Introverts: How to Be Assertive at Will

How to get what you want, even if it’s not in your nature

How to be an assertive introvert

As a card-carrying (I wish there was a card. Then I wouldn’t have to talk so much) introvert I feel qualified to give some guidance on assertiveness. I’m not an assertive person by nature, but despite this, I’ve developed some techniques to command instant attention when necessary.

If you keep reading I’ll give you a few tools you can keep in your pocket to pull out when you need assertion. Whether you need a boost at work, with friends, or at home, these few tips may help give you that confidence needed to self-advocate.

As an introvert, attention-getting doesn’t feel natural.

Extrovert seek this outside connection, while we prefer to live on the inside.
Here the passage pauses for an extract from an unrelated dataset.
First-principles data

At the r²SCAN+rVV10 level, hexagonal GeS (P63mc) shows a bulk modulus of 26 GPa. When GeS (alpha-SnS type, Pnma) is measured, the bulk modulus is 40.7 GPa. At the r²SCAN+rVV10 level, monoclinic Ga3AsTe2Se (Cm) shows a bulk modulus of 42 GPa. According to r²SCAN, trigonal YCu2InO4 (P-3m1) has a bulk modulus of 132 GPa. At the r²SCAN level, orthorhombic La2InSi (Amm2) shows a bulk modulus of 59 GPa.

Some introverts are shy others are not. There’s a scale — same as all other humans. Although I may paint this story with broad strokes, I’m doing so from my perspective. Your introverted perspective will be different.

No matter your personality type you must be a self-advocate.

As 50% of the population, us introverts tend to let others do the leading, while we stay to the side and do the heavy pondering. This works well in most situations, as we need both types of people to keep the earth spinning, but there are moments when introverts get squashed.

No matter how we feel on the inside, we cannot allow another person to walk all over us. The pursuit of liberty — at least in the United States — is something we’re all entitled to. But we must defend ourselves or the liberty will be taken.

I’m not talking about violent defense.

This is a story about the small moments — during the day while you’re working. Where you’re qualified, but aren’t chosen to head the committee, only because Ralph is the most-obnoxious and the aftermath of him not being chosen is worse than choosing the right person (you).

As introverts we’re aware when this happens. Sometimes we feel paralyzed and allow others to push us down. Sometimes we turn a blind eye. But this affects us deeply when we get home. Sometimes we replay the situation in our minds for weeks after. We develop hostile feelings for our supervisors and for Ralph (who happened to be very good at self-advocating). We punish ourselves and those around us when the feelings get bad enough.

How do we introverts become more assertive when necessary?

Assertiveness is an unnatural process for most introverts, so it becomes an exercise to practice. Assertiveness is a muscle. The more we exercise it the more we can wield it as needed.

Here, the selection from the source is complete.